The Effectiveness of Precious Metals as a Long-Term Investment in the Polish Context
DOI:
https://doi.org/10.18778/0208-6018.375.05Keywords:
precious metals, long-term investments, portfolio theory, Polish marketAbstract
Precious metals have long served as a safe haven for investors, protecting capital value during periods of economic uncertainty, inflation, and political turbulence. Assets such as gold, silver, and platinum demonstrate relatively low correlation with traditional financial instruments, which makes them attractive tools for portfolio diversification. In the context of the Polish market, characterised by its relatively young capital market and regulatory instability, an analysis of the long-term effectiveness of investments in precious metals becomes particularly significant.
The aim of this study is to evaluate the effectiveness of precious metals as long-term investment instruments, with particular emphasis on the specificity of the Polish market. The analysis seeks to determine whether the inclusion of precious metals in the portfolio of a domestic investor can serve as an effective hedge against capital depreciation or enhance overall portfolio returns.
The study employs daily closing prices of four selected precious metals: gold, silver, platinum, and palladium, compared against the performance of the WIG20 and mWIG40 indices, as well as 10-year government bonds. Based on the collected data, an assessment of individual assets was conducted, including rates of return, risk, and performance indicators such as the Sharpe ratio, Jensen’s alpha, the Treynor ratio, and the regret levels. Furthermore, portfolio optimisation was carried out, identifying both the minimum variance portfolio (MVP) and portfolios maximising returns for investors with specified levels of risk aversion.

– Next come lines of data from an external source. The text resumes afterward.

## KNaTiO3 in C2/c
HSE06 hybrid DFT results
calculated band gap: 5.48 eV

We ran r2SCAN+rVV10 on the band of the antisymmetric deformation of CH3 bonded to N (mixed with the antisymmetric deformation of CH3 bonded to C; scissor of CH2 bonded to C and N; 6 modes per cell) at the reacting site after the step O-H* + Hf(NEtMe)4 → O-Hf(NEtMe)3* + HNEtMe on amorphous SiO2 with a surface OH density of 4.1 nm⁻² (supercell cross-section 1.5 nm²) (remark: such values missed their lab check in r2SCAN+rVV10; one small patch, and a learned potential made the glass; the product may have lower forms) and found that its harmonic wavenumber of the band's lowest mode is 1450 cm-1 and its harmonic wavenumber of the band's highest mode is 1498 cm-1.
We ran r2SCAN+rVV10 on the band of the antisymmetric C-H stretch of CH3 bonded to C (2 modes per cell) at the reacting site after the step Si-H* + Hf(NEtMe)4 → Si-NEtMe* + HfH(NEtMe)3 on H–Si(100)(2×1) with one Si–H bond per dimer atom (supercell cross-section 1.2 nm²) (remark: the product may have lower forms) and found that its harmonic wavenumber of the band's lowest mode is 3095 cm-1 and its harmonic wavenumber of the band's highest mode is 3101 cm-1.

Computed values

With r²SCAN, we obtain for cadmium indium tin oxide (Cd2In3Sn3O12) (space group #146) a net spin moment of 0.00 Bohr magnetons per atom.
Calculations on hafnium tantalum aluminum carbide (Hf4Ta2AlC5) (space group #164) with r²SCAN yield a net spin moment of 0.00 Bohr magnetons per atom.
r²SCAN predicts that PdGa/AlP(110) has an interfacial energy of 1.18 J/m^2. a dielectric-dependent hybrid+SOC predicts that LaAlxSc1−xO3 (x = 0.75)/BaxSr1−xGeO3 (x = 0.5) on a (001) SrTiO3 substrate (remark: this method failed a lab check: barrier for electrons) has a conduction band offset of Ba0.5Sr0.5GeO3 with respect to LaAl0.75Sc0.25O3 of -4.668 eV. HSE gives tetragonal AgInS2(110) deposited on tetragonal ZnSiAs2(110) (remark: not checked against measurements) a valence band offset of AgInS2 with respect to ZnSiAs2 of -0.85 eV and a conduction band offset of AgInS2 with respect to ZnSiAs2 of -1.08 eV. HSE06+SOC predicts that Si0.21875Ge0.75Sn0.03125/Ge on a (001) Ge substrate has a conduction band offset of Ge with respect to Si0.21875Ge0.75Sn0.03125 of -0.005 eV, a valence band offset of Si0.21875Ge0.75Sn0.03125 with respect to Ge of -0.117 eV, a theoretical bandgap of Si0.21875Ge0.75Sn0.03125 of 0.838 eV and a theoretical bandgap of Ge of 0.716 eV. r²SCAN predicts that Ge→Bi substitution at the NiGe(010)/Ge(001) junction interface (impurity sheet density 0.78×10¹⁴ cm⁻²) (remark: the Fermi level reaches a band edge; an idealized interface; this method failed its lab check) has a change in n-type Schottky barrier height (doped − undoped) of -0.05 eV. r²SCAN+rVV10 predicts that cubic HoTl(110) on a tetragonal Ba2OTe(001) substrate has a shortest interatomic distance across the interface of 3.12 Å and a potential step due to the interface dipole of 1.29 eV. r²SCAN+rVV10 with HSE06 band edges gives cubic YNi2(100) on a tetragonal Na2HgO2(001) substrate (remark: this method failed a lab check: a barrier's change between two metals on one substrate) an n-type barrier height of 0.14 eV and a p-type barrier height of 2.65 eV. r²SCAN+rVV10 gives orthorhombic Cu2GeTe3(101) on a cubic Al(111) substrate a work of interfacial separation of 1.22 J/m^2, a shortest interatomic distance across the interface of 2.50 Å and a CPD of 0.56 eV.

PBEsol predicts that Si: silicon with 3 C and 2 N added, structure 5aee42 has an energy from the start of -0.59 eV.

When orthorhombic niobium(IV) oxide (space group Pbca) ((001)-plane biaxial strain: +2%) is calculated with DFT-PBE, the volume per atom is 11.2 Å^3/atom. In experiments on unstrained NbO2 (I41/a), the volume is 11.68 Å³/atom (diffraction).

We ran DFT-PBEsol on tetragonal Fe3MoSr4O12 (space group P4/mmm) and found that its volume per atom is 11.4 Å^3/atom.

We ran DFT-PBEsol on rhombohedral dimolybdenum nitride (space group R-3m) (+1.5% [0001] uniaxial strain, lateral dimensions fixed) and found that its average distance from each atom to its closest neighbor is 2.137 Å, its minimum first-shell coordination distance d_min of Mo is 2.137 Å and its longest Mo bond length in the first coordination shell is 2.137 Å.

We ran PET-OMat-S (machine-learned potential) on LaYO3 (space group P3m1) (+1.2% biaxial strain in the (0001) plane) and found that its E(ε) − E(0) is 3.261 meV/atom and its average in-plane normal stress (+ tensile, − compressive) is 2.766 GPa.

When Cd4SSe2Te (space group P3m1) (+1% biaxial strain in the (0001) plane) is calculated with DFT-PBEsol (remark: without LO-TO splitting), the highest Γ-point phonon frequency is 267 1/cm.

When orthorhombic Cu7Ag2NiPt2 (space group Pmmm) (-3.6% (001) biaxial strain, out-of-plane dimension fixed) is calculated with DFT-PBE, the electronic DOS in a window of about ±0.4 eV centered on the Fermi energy is 0.441 states/eV per atom, the E(ε) − E(0) is 38.27 meV/atom and the average in-plane normal stress (+ tensile, − compressive) is -14.03 GPa.

We ran DFT (LDA) on tetragonal Ni2SrAs2 (space group I4/mmm) and found that its electronic DOS in a window of about ±0.2 eV centered on the Fermi energy is 0.538 states/eV per atom.

When tetragonal Pt2Co3Mn3 (space group P4mm) ((001)-plane biaxial strain: +2%) is calculated with DFT-PBEsol (remark: not the ground state), the calculated band gap is 0.00 eV.

When monoclinic Sb4As3I3 (space group Cm) (+4.5% [001] uniaxial strain) is calculated with PBE+D3(BJ), the lattice parameter along the a axis is 20.60 Å, the unit cell dimension b is 4.036 Å, the cell parameter along the c axis is 7.370 Å, the volumetric mass density is 5.950 g/cc, the average distance from each atom to its closest neighbor is 2.866 Å and the minimum first-shell coordination distance d_min of I is 3.063 Å.

We ran DFT-r2SCAN on V2CSi (space group R-3m) and found that its electronic DOS in a window of about ±0.2 eV centered on the Fermi energy is 0.946 states/eV per atom and its mean carrier speed at the Fermi energy is 2.853 10⁵ m/s.

When tetragonal Cu6NiPt (space group P4/mmm) is calculated with EAM (force field), the shear modulus (VRH average) is 59.43 GPa, the Hill-averaged Young's modulus is 157.1 GPa, the elastic constant C11 is 189.6 GPa, the elastic constant C12 is 128.3 GPa, the elastic constant C13 is 125.0 GPa and the elastic constant C33 is 187.8 GPa.

When hexagonal CrHfN2 (space group P-6m2) is calculated with PET-OMat-S (machine-learned potential) (remark: without LO-TO splitting), the highest Γ-point phonon frequency is 613 1/cm.

When orthorhombic AlB5N6 (space group Amm2) is calculated with DFT-r2SCAN (remark: doubtful: it includes the strain energy of another functional's geometry), the ΔEf is -1.15 eV per atom.

We ran DFT-PBE on monoclinic Ga2Al2As3Bi (space group Pm) ((001)-plane biaxial strain: -1.5%) and found that its lattice parameter along the a axis is 7.144 Å, its unit cell dimension b is 4.125 Å, its cell parameter along the c axis is 7.311 Å, its volumetric mass density is 5.116 g/cc, its average distance from each atom to its closest neighbor is 2.505 Å and its minimum first-shell coordination distance d_min of Ga is 2.510 Å.

We ran DFT-r2SCAN on Al3P2As (space group P3m1) (on the lattice of Ga3P2As) and found that its ε(0) is 9.7.

When rhombohedral MoNb3O6 (space group R3) is calculated with DFT-r2SCAN, the ΔEf is -2.29 eV per atom.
## CdTaNbO6 in Cm
MACE-MPA-0 (machine-learned potential) results
formation energy: -2.5 eV per atom

## scandium zirconium sulfide ScZrS in No. 129, In at the Sc position (InSc), 1 in 8
mBEEF results
density of states within about 0.4 eV of the Fermi level: 0.706 states/eV per atom

## Sr2Au2PAs in No. 187
HISS+SOC results
calculated gap between filled and empty levels: 0.182 eV

## KLiAgVO4 in No. 82
PBEsol results
electron effective mass: 2.19 electron masses

## Be2Ru in P63/mmc, (10-10) surface, 3.7 Å film
PET-OMat-S (machine-learned potential) results
surface energy: 2.8 J/m²

## barium calcium tantalum oxide Ba4CaTa3O12 in No. 229
MACE-MPA-0 (machine-learned potential) results
formation energy: -3.1 eV per atom

## ferroelectric LiNbO3 in No. 161, Pd at the Nb position (PdNb), 1 in 8
PBEsol results
substitution energy: 10.1 eV

## Ag-In-Sn compound Ag5InSn in No. 123, neutral Sn-on-Ag antisite (SnAg) (12-fold site), 28-atom cell, from the pure elements
r2SCAN results
remark: doubtful
formation energy: 0.6 eV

Au₂O₃ in Fdd2, no. 43 by AM05 → electron band mass 0.94 m₀
Rb₂AuInI₆ in P4/mmm, no. 123 by DFT (PBE) → mean atomic volume 42.6 Å^3/atom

The results suggest that precious metals, particularly gold and silver, represent justified additions to an investment portfolio. Both assets exhibited higher returns than other instruments during the examined period, with gold also demonstrating the lowest risk aside from government bonds. Additionally, the low correlation of precious metals with stock indices, negative in the case of gold, indicates that these assets may serve as a valuable alternative to traditional instruments during economic downturns while simultaneously enhancing portfolio stability.